# Aim of the task
Using the guide to seat etiquette on a plane below, explain why the passenger in the middle seat should usually get both armrests. Answer in one to three sentences.

Start of Selected extract

The biggest part of air travel is the flight. The often cramped seats can sometimes bring out the worst in people, while others spend hours trying to keep everyone else happy. If that sounds familiar, then it could be time to learn everything there is to know about seat etiquette on a plane.

Do you share an armrest?

Who gets the armrest if you’re in the middle seat? According to etiquette experts, this is one of the most common questions and doesn’t necessarily have an answer. When it comes to plane etiquette, the common response is the middle seat is the most uncomfortable, so they should have access to both. The exceptions come when you have someone struggling in their seat and might need more room, meaning the armrest should become shared.

Can you swap seats?

Swapping seats is something many people have tried to do on planes, but is it correct? If you’re on a row with three seats and there are two passengers, moving so the middle seat is free is often seen to be polite. When it comes to swapping with a passenger, think about whether the trade is equal. If you go from an aisle seat to a middle seat, so someone is with their family, it’s not equal. However, if you go from aisle seat to aisle seat, no one misses out.

Should you recline your seat?

To some, the idea you can recline your seat means you always should, while others believe this is the ultimate flying sin. So what’s the deal? The best idea is to make yourself as comfortable as possible without inconveniencing anyone else. If you’re on a long-haul flight, etiquette experts say a reclined seat is to be expected. However, a flight less than two hours should see all seats remain in the upright position. Just always check with whoever is behind first.

End of Selected extract
Start of Data block

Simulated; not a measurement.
{"formula": "Sc2SeS", "space_group": "P6_3/mmc", "property": "plasma frequency and Fermi velocity", "method": {"name": "r²SCAN", "program": "The DFT code and BoltzTraP2 26.3.1", "known_error": "In our tests on 28 metals, its plasma frequencies missed the measured ones by 13% in the median and were mostly too high, most of all in the magnets Fe and FeSn, at 1.7 and 2.6 times the measured."}, "notes": ["BoltzTraP2 interpolated the bands from 144 irreducible k-points. The sums over the Fermi surface are at 300 K, without spin–orbit coupling. The plasma frequency is Drude's, unscreened. All electrons are taken to have one mean free path λ, which isn't calculated. Correlations that make electrons heavier are left out."], "caution": "The crystal's structure or ground state is in some doubt; see the notes after the results.", "values": {"plasma_frequency_eV": 2.66, "rms_fermi_velocity_1e5_m_per_s": 3.8, "resistivity_times_mean_free_path_1e-16_ohm_m2": 31.2, "lowest_plasma_frequency_eV": 1.79, "highest_plasma_frequency_eV": 3.01, "resistivity_times_mean_free_path_along_best_axis_1e-16_ohm_m2": 25.6, "resistivity_times_mean_free_path_along_worst_axis_1e-16_ohm_m2": 55.2}, "structure": {"cell": {"a": 3.722, "c": 12.607}, "sites": [["Sc", "4f", "1/3", "2/3", 0.6101], ["Se", "2c", "1/3", "2/3", 0.25], ["S", "2a", 0, 0, 0]], "relaxed_in": "r²SCAN", "starting_structure": "a guess, made by putting other elements into another crystal's structure, and relaxing or resizing it with learned potentials"}, "ground_state": {"method": "r²SCAN", "program": "dft", "energy_above_hull_meV_per_atom": 0, "magnetic_order": "none"}, "notes_on_the_results": {"notes": ["The plasma frequency is 3.01 eV in the ab plane and 1.79 along c, with a root mean square of 2.66.", "The resistivity times λ is 25.6 × 10⁻¹⁶ Ω m² in the ab plane and 55.2 along c, with a harmonic mean of 31.2.", "The remaining notes are on the crystal's structure and ground state.", "Learned potentials relaxed some other structures of this formula and put them higher, and DFT didn't calculate them, so one may still be lower."]}, "run_times": {"this_property": ["r²SCAN single point with band energies, 2 runs (8 atoms, 484 k-points): 12 s (bands at 60 k-points) and 19 s (bands at 144 k-points) on 4 vCPUs (AMD EPYC).", "r²SCAN single point with band energies (8 atoms, 484 k-points, bands at 320 k-points): 11 s on 16 vCPUs (Intel Xeon).", "BoltzTraP2, band interpolation and Boltzmann transport, 2 runs (8 atoms, 6 bands): 4 s (60 irreducible k-points) and 4 s (144 irreducible k-points) on 4 vCPUs (AMD EPYC).", "Together these used 5.5 vCPU-minutes."]}}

End of Data block

# Response to the task
The common view is that the middle seat is the most uncomfortable, so the person sitting there should have access to both armrests. The exception is when someone is struggling in their seat and might need more room, and then the armrest should be shared.